30 May 2006

On Nikolai Gogol

For some peculiar reason - and it can only be the forbidding title of his best-known work, I guess - Nikolai Gogol appears to intimidate people. Hell, he intimidated me for long enough, and I read Beckett for a laugh.

Which is an enormous shame. Because it doesn't take more than a brief acquaintance for you to realise that he's not like that at all. Not even slightly. "Dead Souls" isn't a grave, dismal account of poverty-stricken Russian peasantry, nor is it a deathly-dull exercise in philosphical chin-scratching; it isn't even much of a forerunner for Fyodor Dostoyevsky's work, despite being widely trailed as such. It's just a ludicrous riot of florid, flamboyant prose, impossibly wayward asides and, very occasionally, when it really can't be avoided, a bit of a story; it is emphatically not what you expect it to be.
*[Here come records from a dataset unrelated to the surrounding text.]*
compound	space group	case	method	remark	result
PbLu2Se4	Pnma, #62	(Pb_Se + Se_Pb) defect complex, charge: 0	ML-r2SCAN meta-GGA	-	energy to exchange two nearby atoms 5.4 eV
Na4CaSc(PO4)3	R3c, #161	-	ML-r2SCAN meta-GGA	-	electron effective mass 3 electron masses
HfLaZrMgOx glass (Hf:La:Zr:Mg = 55:23:13:9)	-	-	ML-r2SCAN+rVV10	a learned potential made the glass	Young's modulus 123 GPa
gallium scandium oxide glass (Ga0.79Sc0.21O1.5)	-	-	ML-HSE06 hybrid DFT	a learned potential made the glass	estimated gap with tail states 4.4 eV
Mo2N(001) [I41/amd] on top of Ca2ZnN2(001) [I4/mmm]	-	-	ML-r2SCAN+rVV10 with HSE06 band edges	this method failed a lab check	electron barrier 0.5 eV
samarium orthoantimonate	I41/acd, #142	-	ML-r2SCAN meta-GGA	without LO-TO splitting	highest zone-center phonon 776 cm⁻¹
a-B2Ti2O7 gate dielectric on monolayer WS2	-	-	ML-r2SCAN with hybrid band edges	a learned potential made the glass; this method failed a lab check	electron barrier 0.5 eV
GaAlWSnOx glass (Ga:Al:W:Sn = 54:25:14:7)	-	-	ML-r2SCAN+rVV10	a learned potential made the glass	Young's modulus 100 GPa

It made me laugh out loud on trains, for pity's sake.

His short stories, as I've been discovering, are equally erratic and, sometimes, equally inspired. "Ivan Ivanovich and Ivan Nikiforovich", for example, features a memorable insult - "I sneeze on your head!" - that I plan to try out myself when the opportunity next arises, along with a chapter entitled "From Which The Reader May Easily Learn Everything Contained In It". And a fat bloke stuck in a courtroom doorway. You're starting to get the idea.

But let's not dismiss Nikolai Gogol as a mere eccentric. Use that as a reason to read him, by all means; you won't be disappointed. There's substance too, though: in particular, there are astonishing hints of writing that would be revolutionary decades, many decades, after his death. There's Dostoyevsky, sure; you'd expect that, I suppose. But the resemblance of certain passages - especially "The Overcoat", with its central character's futile pursuit of authority - to Kafka is quite extraordinary; at other times, there are suggestions of Nabokov, even of Beckett. These, from a Russian novelist who died in 1852.

The point is not that Gogol was ahead of his time, not at all. Rather, it's that his best writing stretches every furthest point of his imagination, conjuring up fresh invention with virtually every paragraph. It never settles, it has none of the stillness, the insight or the control of other masters. Its beauty is in the very act of creation, in which it can leap forward centuries, not by anticipating the future but by happening upon and then casually discarding inspiration, forgetting where it buried the bone. It is indeed erratic...but then, that's genius for you. And "genius" is precisely the right word.